I turned forty-nine this month, and already Im wondering how to make forty-nine last as long as I can possibly stretch it. I plan to age gracefully — no dragging my heels into my fifties. Id like to become one of those plucky old women who wear purple and “learn to spit,” as the Jenny Joseph poem goes.

But not so fast.

Recently, my son Nate and I were having a mock philosophical discussion about the velocity of time. He was anxious for the arrival of the new family car wed ordered, which had been delayed in production. To him, the days werent accelerating fast enough; time was stalling like a faulty engine. Later he complained that summer break was ending too quickly.

His senior year of high school started last week, and Im still trying to wrap my mind around that idea, too. Weve been shopping for colleges since May, and applications will be mailed soon.

Just one more year.

Another mom, whose only child is my sons age, also tastes the bittersweet tang in this last swig of summer. Our lives will change too, she reminds me, when high school ends.

This will be the last year we rush to nuke meals in time for play rehearsals and tennis games.

This will be the last year we quit work early to snag front-row seats at concerts and award banquets.

This will be the last year we snap photos of our kids in tuxedos and prom dresses. And the last year for school uniforms, bagged lunches, bake sales, teachers luncheons, fund-raisers, permission slips, and field trips.

Of course, theres the sweet ring of freedom in all of this, too. Dont think it hasnt occurred to every middle-aged parent who stands teary-eyed on the same threshold.

I chose to work at home when Nate was younger, combining freelance writing with Tiger Cubs and carpooling.

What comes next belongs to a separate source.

We ran r²SCAN on C_i–O_i in 4H-silicon carbide (space group P6_3mc) (4H polytype, charge 0, C1 symmetry, local vibrational mode: the 4th highest of 6) (remark: may lie within the host's longitudinal optical band) and found that its squared amplitude of the normalized mass-weighted eigenvector on a C atom close to the defect is 0.21, its fraction of the mode's kinetic energy on a C atom 1.48 Å from the defect's O atom is 0.17, its modal kinetic energy fraction (one C at 1.52 Å from the defect C) is 0.15, its fraction of the mode's kinetic energy localized on the defect's C atom is 0.12 and its fraction of the mode's kinetic energy on a Si atom 1.72 Å from the defect's C atom is 0.08.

Later on, I tried to stay involved in high school activities. Meanwhile, Ive put a few dreams on hold, not to mention the career goals Ive filed away. Ive looked forward to the time when I can start my day without checking the school calendar. But Ill miss other aspects of having a kid in school. Ill miss the sense of community Ive felt while comparing notes with other parents; Ill miss all the Mothers Club meetings and school conferences. And Ill miss the incomparable satisfaction I get every time I work on projects involving young people.

This hit me on the long ride home from the campus of the University of Notre Dame, which I toured earlier this month with Nate and three of his closest friends – Andrea, Lauren, and Ryan. Though Ive known these kids since they were small, it had been a while since wed spent so much quality time in my compact station wagon. Between long stretches of road construction, periodic rain showers, and the Bare Naked Ladies blaring on the CD player, I remembered how much Ive enjoyed the easy laughter and awesome energy of these kids. And Im excited about this next phase of their lives.

But whether they head for Notre Dame or Michigan State next fall, Im going to miss them. A lot.

As we drove closer to suburban Detroit, my backseat crew quieted down. The sky cleared, and one of the richest sunsets Id ever seen suddenly appeared in my rearview mirror. My right foot instinctively moved toward the brake pedal – as if that would make it last a while longer. I didnt notice the cars tailing me on the expressway until Nate pointed out that I was driving like an old woman, way below the speed limit.